__What is expected__. According to the discussion of public transport and commuting, how long did the trip to the old office in Berlin take with the S or U-bahn?

__Text for analysis__.
-- -- --

When I switched from using the bus to going by bike, i cut my commute time by more than half. If I were to take the car, it would halve again. Public transport is great, and necessary. But it will never be faster than a personal car for anything but large distances.
… where you live. Where I live (in central Europe) we have a subway every 2-3 minutes and you’re at worst 2 blocks away from a stop. It all depends on the infrastructure. A subway cant be stuck in traffic…
Also, trams/streetcars in Zurich have right of way and the red lights change for them. Which is completely logical considering how many more people you can fit in them than a few cards at a red light. The problems with public transit in North America are a function of our car infrastructure.
Yep. Here in Berlin traveling to my old office (when I didn’t work from home all the time) with the S or U-bahn took 30-35 minutes and by car/taxi about 40-45 minutes due to the traffic.
Berlin is one of the few german cities where public transport is done right.

-- -- --

__Record set__.
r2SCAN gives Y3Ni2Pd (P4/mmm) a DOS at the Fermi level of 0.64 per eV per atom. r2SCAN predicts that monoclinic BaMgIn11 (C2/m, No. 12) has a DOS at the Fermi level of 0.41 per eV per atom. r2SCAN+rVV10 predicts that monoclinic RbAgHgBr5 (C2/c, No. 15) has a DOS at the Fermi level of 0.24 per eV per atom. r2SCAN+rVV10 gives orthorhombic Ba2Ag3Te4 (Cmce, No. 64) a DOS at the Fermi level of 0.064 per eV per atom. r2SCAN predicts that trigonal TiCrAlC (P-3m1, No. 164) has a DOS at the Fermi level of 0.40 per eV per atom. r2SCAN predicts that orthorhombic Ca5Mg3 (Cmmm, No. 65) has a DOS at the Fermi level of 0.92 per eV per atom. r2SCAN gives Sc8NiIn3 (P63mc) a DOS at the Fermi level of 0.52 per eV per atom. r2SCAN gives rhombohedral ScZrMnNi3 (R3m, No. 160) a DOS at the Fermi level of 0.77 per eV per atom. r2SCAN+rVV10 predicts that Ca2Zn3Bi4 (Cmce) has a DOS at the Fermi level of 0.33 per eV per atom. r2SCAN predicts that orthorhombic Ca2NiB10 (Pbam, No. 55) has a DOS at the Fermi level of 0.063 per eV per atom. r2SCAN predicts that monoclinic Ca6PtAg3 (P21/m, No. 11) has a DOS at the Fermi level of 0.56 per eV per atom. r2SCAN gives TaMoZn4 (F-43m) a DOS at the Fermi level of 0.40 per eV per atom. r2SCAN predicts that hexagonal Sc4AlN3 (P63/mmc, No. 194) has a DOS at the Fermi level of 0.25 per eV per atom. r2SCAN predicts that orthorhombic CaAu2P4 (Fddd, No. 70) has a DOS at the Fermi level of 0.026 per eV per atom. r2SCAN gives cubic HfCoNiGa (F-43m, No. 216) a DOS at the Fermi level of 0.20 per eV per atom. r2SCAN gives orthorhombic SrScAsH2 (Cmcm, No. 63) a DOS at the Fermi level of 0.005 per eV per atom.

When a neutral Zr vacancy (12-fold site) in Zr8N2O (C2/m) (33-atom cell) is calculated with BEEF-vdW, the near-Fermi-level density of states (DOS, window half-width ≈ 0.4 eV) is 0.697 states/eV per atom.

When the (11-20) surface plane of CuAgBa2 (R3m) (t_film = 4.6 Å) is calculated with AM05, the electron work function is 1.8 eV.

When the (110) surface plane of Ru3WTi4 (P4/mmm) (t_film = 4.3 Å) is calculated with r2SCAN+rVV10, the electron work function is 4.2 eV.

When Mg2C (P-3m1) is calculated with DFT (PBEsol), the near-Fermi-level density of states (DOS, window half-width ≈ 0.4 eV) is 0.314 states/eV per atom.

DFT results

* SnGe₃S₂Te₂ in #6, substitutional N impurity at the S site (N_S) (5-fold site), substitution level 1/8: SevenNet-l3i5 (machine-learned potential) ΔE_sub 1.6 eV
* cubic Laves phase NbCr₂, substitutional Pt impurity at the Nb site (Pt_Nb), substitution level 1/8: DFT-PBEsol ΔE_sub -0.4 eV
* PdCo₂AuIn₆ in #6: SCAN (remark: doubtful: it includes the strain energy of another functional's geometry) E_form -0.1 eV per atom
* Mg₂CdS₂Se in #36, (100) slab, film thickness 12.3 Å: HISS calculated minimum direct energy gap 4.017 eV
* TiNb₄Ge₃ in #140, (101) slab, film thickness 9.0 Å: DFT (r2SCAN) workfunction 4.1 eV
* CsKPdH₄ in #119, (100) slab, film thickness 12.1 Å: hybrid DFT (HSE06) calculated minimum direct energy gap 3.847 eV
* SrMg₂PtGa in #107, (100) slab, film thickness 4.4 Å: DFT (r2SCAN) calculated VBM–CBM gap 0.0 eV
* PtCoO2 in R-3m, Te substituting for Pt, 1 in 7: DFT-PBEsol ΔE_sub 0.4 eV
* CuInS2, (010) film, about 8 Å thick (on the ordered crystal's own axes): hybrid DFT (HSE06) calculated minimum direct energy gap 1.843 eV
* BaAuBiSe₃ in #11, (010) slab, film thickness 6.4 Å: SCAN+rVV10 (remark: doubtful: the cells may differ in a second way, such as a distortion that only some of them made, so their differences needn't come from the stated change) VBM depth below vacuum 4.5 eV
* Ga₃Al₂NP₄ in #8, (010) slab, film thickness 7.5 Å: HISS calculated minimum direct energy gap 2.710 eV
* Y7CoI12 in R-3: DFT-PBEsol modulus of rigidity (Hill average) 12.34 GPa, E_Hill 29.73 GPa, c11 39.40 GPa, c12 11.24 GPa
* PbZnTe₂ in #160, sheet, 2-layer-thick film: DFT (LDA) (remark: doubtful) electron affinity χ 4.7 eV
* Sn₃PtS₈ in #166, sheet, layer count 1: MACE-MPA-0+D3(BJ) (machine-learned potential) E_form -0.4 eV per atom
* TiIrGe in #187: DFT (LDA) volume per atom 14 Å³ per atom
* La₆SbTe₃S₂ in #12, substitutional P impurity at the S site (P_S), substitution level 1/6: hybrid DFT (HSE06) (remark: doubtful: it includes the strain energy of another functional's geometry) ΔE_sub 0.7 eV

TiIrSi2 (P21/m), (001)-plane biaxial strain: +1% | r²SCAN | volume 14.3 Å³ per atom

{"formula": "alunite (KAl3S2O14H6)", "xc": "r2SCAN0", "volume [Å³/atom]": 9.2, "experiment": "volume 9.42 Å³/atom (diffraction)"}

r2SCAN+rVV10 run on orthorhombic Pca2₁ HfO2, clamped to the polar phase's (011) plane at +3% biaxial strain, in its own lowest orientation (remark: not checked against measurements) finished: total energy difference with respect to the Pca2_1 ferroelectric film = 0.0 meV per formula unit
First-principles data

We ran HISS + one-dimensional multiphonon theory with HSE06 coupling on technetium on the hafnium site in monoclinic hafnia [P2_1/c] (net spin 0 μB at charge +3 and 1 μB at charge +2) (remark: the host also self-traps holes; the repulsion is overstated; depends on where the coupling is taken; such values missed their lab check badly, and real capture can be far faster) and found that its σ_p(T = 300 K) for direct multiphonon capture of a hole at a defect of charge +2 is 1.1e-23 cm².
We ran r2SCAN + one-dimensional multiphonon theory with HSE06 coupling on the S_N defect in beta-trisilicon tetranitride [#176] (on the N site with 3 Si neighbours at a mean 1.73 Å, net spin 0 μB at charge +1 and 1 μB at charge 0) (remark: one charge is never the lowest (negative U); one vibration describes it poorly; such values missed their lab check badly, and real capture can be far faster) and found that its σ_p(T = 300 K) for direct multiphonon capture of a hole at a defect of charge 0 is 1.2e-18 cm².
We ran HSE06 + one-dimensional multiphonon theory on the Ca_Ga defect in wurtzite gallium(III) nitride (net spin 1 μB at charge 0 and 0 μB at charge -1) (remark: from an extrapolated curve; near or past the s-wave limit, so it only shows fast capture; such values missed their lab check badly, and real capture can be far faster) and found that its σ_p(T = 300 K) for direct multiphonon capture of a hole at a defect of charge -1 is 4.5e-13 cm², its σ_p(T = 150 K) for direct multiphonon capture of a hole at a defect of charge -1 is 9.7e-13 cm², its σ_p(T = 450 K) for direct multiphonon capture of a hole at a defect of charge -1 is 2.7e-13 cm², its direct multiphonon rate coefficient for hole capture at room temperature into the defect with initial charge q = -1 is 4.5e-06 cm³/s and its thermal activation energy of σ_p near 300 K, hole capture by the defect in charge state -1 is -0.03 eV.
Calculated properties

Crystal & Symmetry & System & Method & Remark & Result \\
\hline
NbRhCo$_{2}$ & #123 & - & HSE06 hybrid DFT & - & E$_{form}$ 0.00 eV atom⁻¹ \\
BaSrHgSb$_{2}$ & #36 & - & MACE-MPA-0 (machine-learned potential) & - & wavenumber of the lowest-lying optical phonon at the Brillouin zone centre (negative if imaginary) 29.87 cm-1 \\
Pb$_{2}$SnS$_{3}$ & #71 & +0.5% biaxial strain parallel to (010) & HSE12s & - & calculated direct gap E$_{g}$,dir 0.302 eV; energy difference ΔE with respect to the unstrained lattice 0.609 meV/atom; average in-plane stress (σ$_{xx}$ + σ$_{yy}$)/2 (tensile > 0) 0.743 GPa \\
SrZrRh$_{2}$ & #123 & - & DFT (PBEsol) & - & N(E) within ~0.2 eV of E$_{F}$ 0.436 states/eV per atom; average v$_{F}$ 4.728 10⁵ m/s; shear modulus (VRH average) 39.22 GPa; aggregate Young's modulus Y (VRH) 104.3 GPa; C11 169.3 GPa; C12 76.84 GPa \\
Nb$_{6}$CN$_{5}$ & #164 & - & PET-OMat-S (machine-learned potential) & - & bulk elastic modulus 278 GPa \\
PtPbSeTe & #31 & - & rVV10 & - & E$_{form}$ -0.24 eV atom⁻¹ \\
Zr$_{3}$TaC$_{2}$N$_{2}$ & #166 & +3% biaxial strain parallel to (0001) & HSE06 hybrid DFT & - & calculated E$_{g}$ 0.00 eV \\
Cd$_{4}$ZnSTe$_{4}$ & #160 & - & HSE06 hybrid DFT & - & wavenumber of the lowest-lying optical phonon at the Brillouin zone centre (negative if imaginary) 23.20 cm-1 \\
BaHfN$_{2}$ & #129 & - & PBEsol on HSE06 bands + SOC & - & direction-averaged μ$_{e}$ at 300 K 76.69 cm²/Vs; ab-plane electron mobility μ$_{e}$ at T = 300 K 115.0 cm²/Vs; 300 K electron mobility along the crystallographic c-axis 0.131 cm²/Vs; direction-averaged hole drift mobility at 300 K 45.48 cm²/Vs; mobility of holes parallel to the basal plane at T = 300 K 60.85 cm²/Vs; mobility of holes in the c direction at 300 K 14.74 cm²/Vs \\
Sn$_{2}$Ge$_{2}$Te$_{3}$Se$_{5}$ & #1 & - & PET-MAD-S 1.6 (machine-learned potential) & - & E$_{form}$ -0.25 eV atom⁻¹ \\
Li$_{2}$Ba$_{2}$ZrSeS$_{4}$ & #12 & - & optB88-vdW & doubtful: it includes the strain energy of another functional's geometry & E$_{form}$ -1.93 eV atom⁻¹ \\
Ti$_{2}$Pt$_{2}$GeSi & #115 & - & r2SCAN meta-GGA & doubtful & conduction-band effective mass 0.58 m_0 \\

-- -- --

__Task solution__. 30-35 minutes